THINGS TO DO
1. According to the text on distributed systems as a UX problem, what does Eric Brewer say the financial system is based on, rather than consistency?
2. Using the text on distributed systems as a UX problem, explain in one to three sentences why it advises readers to "stop trying to build perfect systems".

READING TEXT
Distributed Systems Are a UX Problem

Distributed systems are not strictly an engineering problem. It’s far too easy to assume a “backend” development concern, but the reality is there are implications at every point in the stack. Often the trade-offs we make lower in the stack in order to buy responsiveness bubble up to the top—so much, in fact, that it rarely doesn’t impact the application in some way. Distributed systems affect the user. We need to shift the focus from system properties and guarantees to business rules and application behavior. We need to understand the limitations and trade-offs at each level in the stack and why they exist. We need to assume failure and plan for recovery. We need to start thinking of distributed systems as a UX problem.

The Truth is Prohibitively Expensive

Stop relying on strong consistency. Coordination and distributed transactions are slow and inhibit availability. The cost of knowing the “truth” is prohibitively expensive for many applications. For that matter, what you think is the truth is likely just a partial or outdated version of it.

Instead, choose availability over consistency by making local decisions with the knowledge at hand and design the UX accordingly. By making this trade-off, we can dramatically improve the user’s experience—most of the time.

Failure Is an Option

There are a lot of problems with simultaneity in distributed computing. As Justin Sheehy describes it, there is no “now” when it comes to distributed systems—that article, by the way, is a must-read for every engineer, regardless of where they work in the stack.

While some things about computers are “virtual,” they still must operate in the physical world and cannot ignore the challenges of that world.

Even though computers operate in the real world, they are disconnected from it. Imagine an inventory system. It may place orders to its artificial heart’s desire, but if the warehouse burns down, there’s no fulfilling them. Even if the system is perfect, its state may be impossible. But the system is typically not perfect because the truth is prohibitively expensive. And not only do warehouses catch fire or forklifts break down, as rare as this may be, but computers fail and networks partition—and that’s far less rare.

The point is, stop trying to build perfect systems because one of two things will happen:

1. You have a false sense of security because you think the system is perfect, and it’s not.

or

2. You will never ship because perfection is out of reach or exorbitantly expensive.

Either case can be catastrophic, depending on the situation. With systems, failure is not only an option, it’s an inevitability, so let’s plan for it as such. We have a lot to gain by embracing failure. Eric Brewer articulated this idea in a recent interview:

So the general answer is you allow things to be inconsistent and then you find ways to compensate for mistakes, versus trying to prevent mistakes altogether. In fact, the financial system is actually not based on consistency, it’s based on auditing and compensation. They didn’t know anything about the CAP theorem, that was just the decision they made in figuring out what they wanted, and that’s actually, I think, the right decision.

We can look to ATMs, and banks in general, as the canonical example for how this works. When you withdraw money, the bank could choose to first coordinate your account, calculating your available balance at that moment in time, before issuing the withdrawal. But what happens when the ATM is temporarily disconnected from the bank? The bank loses out on revenue.

GIVEN ENTRIES

# A fitted model's guesses for possibly hypothetical materials (not simulated directly)

At the ML-r²SCAN level, the titanium tantalum telluride Ti₃TaTe (space group No. 221) shows a predicted bandgap energy of 0.0 eV. At the ML-r²SCAN level, the calcium lanthanum sulfide CaLa₃S₄ (space group No. 194) shows a predicted bandgap energy of 0.0 eV.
Neural-network predictions for known or invented materials:

With ML-DFT-r2SCAN, we obtain for a (001) slab of In27P26N (C2, monoclinic) an ionization potential (IP) of 5.10 eV.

crystal & functional & remark & result \\
\hline
GaSb/Hg0.125Zn0.375Mg0.5S0.125Te0.875 on InP(001) & ML-HSE06 + spin-orbit coupling & this method failed a lab check & CBO (Hg0.125Zn0.375Mg0.5S0.125Te0.875 relative to GaSb) 0.1 eV \\
interface of AlAsSb (50% Sb) with In0.6875Al0.25Ga0.0625P on InP(001) & ML-HSE06 + spin-orbit coupling & this method failed a lab check & CBO (In0.6875Al0.25Ga0.0625P relative to AlAs0.5Sb0.5) -0.3 eV \\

- monolayer PdS2 on As(0001): ML-r2SCAN+rVV10 unrelaxed work of separation W_sep 0.28 J/m2
- 1L-WSSe (Se side down)/Sb (0001) interface: ML-r2SCAN+rVV10 unrelaxed work of separation W_sep 0.25 J/m2
- 1L-ZrSe2/Tl (0001) interface: ML-r2SCAN+rVV10 unrelaxed work of separation W_sep 0.62 J/m2
- monolayer BiOBr on VTe2: ML-r2SCAN+rVV10 unrelaxed work of separation W_sep 0.23 J/m2
- 1L-SnS2/Cu3Au (111) interface: ML-r2SCAN+rVV10 unrelaxed work of separation W_sep 1.33 J/m2
- 1L-GeS/TiSe2 interface: ML-r2SCAN+rVV10 unrelaxed work of separation W_sep 0.32 J/m2
- monolayer HfS2 on As(0001): ML-r2SCAN+rVV10 unrelaxed work of separation W_sep 0.28 J/m2
- monolayer PtTe2 on VN(100): ML-r2SCAN+rVV10 unrelaxed work of separation W_sep 0.69 J/m2
- 1L-PtTe2/TaS2 interface: ML-r2SCAN+rVV10 unrelaxed work of separation W_sep 0.36 J/m2
- 1L-Sb2Te3/Pd (100) interface: ML-r2SCAN+rVV10 unrelaxed work of separation W_sep 2.36 J/m2
- 1L-MoSSe (Se side down)/AuAl2 (111) interface: ML-r2SCAN+rVV10 unrelaxed work of separation W_sep 0.58 J/m2
- 1L-PbI2/Pd (111) interface: ML-r2SCAN+rVV10 unrelaxed work of separation W_sep 1.11 J/m2
- monolayer ZrS2 on ZrSiTe: ML-r2SCAN+rVV10 unrelaxed work of separation W_sep 0.26 J/m2
- 1L-GeSe/ZrN (100) interface: ML-r2SCAN+rVV10 unrelaxed work of separation W_sep 1.27 J/m2
- 1L-MoSSe (S side down)/TiS2 interface: ML-r2SCAN+rVV10 unrelaxed work of separation W_sep 0.29 J/m2
- 1L-ZrS2/Pd (110) interface: ML-r2SCAN+rVV10 unrelaxed work of separation W_sep 1.80 J/m2
- 1L-GaSe/As (01-12) interface: ML-r2SCAN+rVV10 unrelaxed work of separation W_sep 0.30 J/m2
- monolayer Bi2Se3 on ZrSiS: ML-r2SCAN+rVV10 unrelaxed work of separation W_sep 0.30 J/m2
- monolayer ZrS2 on Au(111): ML-r2SCAN+rVV10 unrelaxed work of separation W_sep 0.62 J/m2
- 1L-phosphorene/Cu (110) interface: ML-r2SCAN+rVV10 unrelaxed work of separation W_sep 1.67 J/m2
- 1L-SnS/graphite interface: ML-r2SCAN+rVV10 unrelaxed work of separation W_sep 0.31 J/m2
- 1L-BiOCl/Ti3C2Cl2 interface: ML-r2SCAN+rVV10 unrelaxed work of separation W_sep 0.21 J/m2
- monolayer SnO on ZrN(100): ML-r2SCAN+rVV10 unrelaxed work of separation W_sep 0.93 J/m2
- 1L-WSe2/CoSi2 (110) interface: ML-r2SCAN+rVV10 unrelaxed work of separation W_sep 0.51 J/m2
- 1L-WSe2/In (101) interface: ML-r2SCAN+rVV10 unrelaxed work of separation W_sep 0.39 J/m2
- 1L-WSi2N4/RuO2 (110) interface: ML-r2SCAN+rVV10 unrelaxed work of separation W_sep 0.41 J/m2
- 1L-phosphorene/AuAl2 (111) interface: ML-r2SCAN+rVV10 unrelaxed work of separation W_sep 1.03 J/m2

SOLVED TASKS
1. Auditing and compensation.

2. One of two things will happen, and either can be catastrophic depending on the situation. Builders may have a false sense of security because they think the system is perfect when it is not, or they will never ship because perfection is out of reach or exorbitantly expensive.